The pain remained intense in the days following the accident. She sustained her injury on a Tuesday and didn't return to work for the remainder of the week. During her recovery period she had to wear an ankle support bandage. She also self-referred herself to physiotherapy.
Her ankle was very swollen at first and remained painful for the following weeks. Furthermore, Mrs Paton had also previously suffered from a bad back, which had recently improved following treatment. However, her sprained ankle injury seemed to worsen the pain in her back again.
Mrs Paton required more help than usual around the house from her husband and son with tasks such as washing dishes and cooking dinners. She relied on them to do all the driving, as her injury meant she was unfit to drive for a week.
Mrs Paton's mother had also suffered an ankle injury, and so our client had been helping her around the house. Unfortunately, her own injury made this far more difficult. She lost out on three hours of overtime but didn't sustain any more loss of earnings.
Mrs Paton was a member of USDAW, and so was able to instruct Thompsons' work accident solicitors through this union. Her employers admitted liability after we intimated the slip injury claim to them.

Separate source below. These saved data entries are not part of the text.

DFT results

We ran GGA-PBEsol on nitratine (sodium nitrate) (R3̄c, #167) (uniaxial strain ε = +1% along [112̄0]) and found that its strain energy Es is 0.087 meV/atom and its σ_uniaxial (tensile > 0) is 0.395 GPa.
We ran GGA-PBEsol on Cu₂GaAlO₄ (P3̄m1, #164) (ε_biax = +1.2% in the (101̄0) plane) and found that its length of lattice vector c is 11.48 angstrom, its ρ is 5.655 g/cm³, its mean nearest-neighbour (NN) spacing is 1.886 angstrom, its shortest Ga–X distance (X in the first shell) is 1.971 angstrom, its longest Ga–neighbour distance in the first coordination sphere is 1.988 angstrom and its εzz (z normal to the (101̄0) plane) is -0.806 %.
When PbSnO₂ (P4/nmm, #129) (ε_biax = -0.8% in the (001) plane) is calculated with PBE+D3(BJ), the unit-cell parameter a is 3.900 angstrom, the length of lattice vector c is 9.919 angstrom, the ρ is 7.878 g/cm³, the mean nearest-neighbour (NN) spacing is 2.286 angstrom, the shortest Pb–X distance (X in the first shell) is 2.310 angstrom and the longest Pb–neighbour distance in the first coordination sphere is 2.310 angstrom.
When Pb₃Ga₈ (Immm, #71) is calculated with GGA-PBEsol, the average DOS within approximately ±0.4 eV of the Fermi level is 0.390 states/eV per atom.
We ran GGA-PBE on CoPt₃Si₈ (Cmmm, #65) and found that its average DOS within approximately ±0.4 eV of the Fermi level is 0.203 states/eV per atom.
We ran GGA-PBEsol on Li3Ag (Fm-3m) (+1.6% biaxial strain in the (001) plane) and found that its average DOS within approximately ±0.2 eV of the Fermi level is 0.371 states/eV per atom, its mean carrier speed at the Fermi energy is 7.576 10⁵ m/s, its strain energy Es is 0.365 meV/atom and its mean in-plane stress (negative in compression) is 0.235 GPa.
When BeCdNF (P3m1) (at 5 GPa) is calculated with GGA-PBEsol, the unit-cell parameter a is 3.371 angstrom, the length of lattice vector c is 5.329 angstrom, the ρ is 4.890 g/cm³ and the mean nearest-neighbour (NN) spacing is 1.788 angstrom.
We ran HSE06@PBE on SiGeP₂O (P2₁, #4) and found that its calculated Eg^dir is 2.204 eV.
When Zr₃TiSi₄ (Pm, #6) is calculated with r2SCAN meta-GGA, the unit-cell parameter a is 5.248 angstrom, the b lattice parameter is 3.754 angstrom, the length of lattice vector c is 6.899 angstrom, the ρ is 5.301 g/cm³, the mean nearest-neighbour (NN) spacing is 2.571 angstrom and the conventional unit-cell parameter β is 90.56 degrees.
We ran PBE0@PBE on In2AlP2Sb (Imm2) (+2% uniaxial strain along [001], other dimensions held) and found that its calculated E_gap is 1.44 eV.
We ran r2SCAN meta-GGA on YScN₂ (C2/m, #12) (remark: doubtful: it includes the strain energy of another functional's geometry) and found that its ΔEf is -2.06 eV/atom.
We ran MACE-MPA-0+D3(BJ) (machine-learned potential) on Zn₂Ta₂O₇ (Fd3̄m, #227) and found that its average volume per atom is 12.3 Å³ per atom.
We ran GGA-PBE on Fe₂PtNi (P3m1, #156) (remark: doubtful) and found that its c-axis Drude plasma frequency is 4.271 eV.
When MoFeP₂ (P3̄m1, #164) is calculated with GGA-PBE, the ρ is 6.716 g/cm³, the mean nearest-neighbour (NN) spacing is 2.313 angstrom, the unit-cell parameter a is 3.271 angstrom, the length of lattice vector c is 5.705 angstrom and the mean distance d_avg of the 6 nearest atoms from the Fe site is 2.256 angstrom.
When W2SSe3 (P-3m1) is calculated with PBE+D3(BJ) (remark: without LO-TO splitting), the top zone-centre optical mode is 413 cm⁻¹.
We ran SevenNet-l3i5 (machine-learned potential) on Hf₂GeSiO₈ (I4̄, #82) and found that its bulk modulus B0 is 226 GPa.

The incident could have easily been avoided had Mrs Paton's employers ensured a few simple safety procedures. If the cleaner were to mop one part of the floor, section it off, and then work on another area while the first section dried, this would be a lot safer than just mopping the whole floor at once. The cleaner could have had another person helping them dry the floor, but instead they worked alone. They were also mopping the floor in the early morning just before the store opened, which is usually when the corridor is very busy – they could have chosen a much safer time of day. When she slipped, our client didn't remember seeing any wet floor signs. Employees were provided with slip and trip training, but this didn't cover how to walk on a wet floor.
What's more, Mrs Paton had been involved in a similar accident before and made a successful claim with Thompsons. The same system was in place at this time. Evidently, no lessons had been learnt from this initial incident and the risk remained in the workplace. The case was based on common law and vicarious liability.
Our work accident solicitors settled the case pre-litigation after having to make several counter offers. This was because we felt the defender's initial offer was too low, so, after discussing the sum with our client, we rejected it. We were eventually able to reach a settlement of £7,500, which was £1,500 more than the original offer, for our client's workplace slip accident due to a slippery floor surface.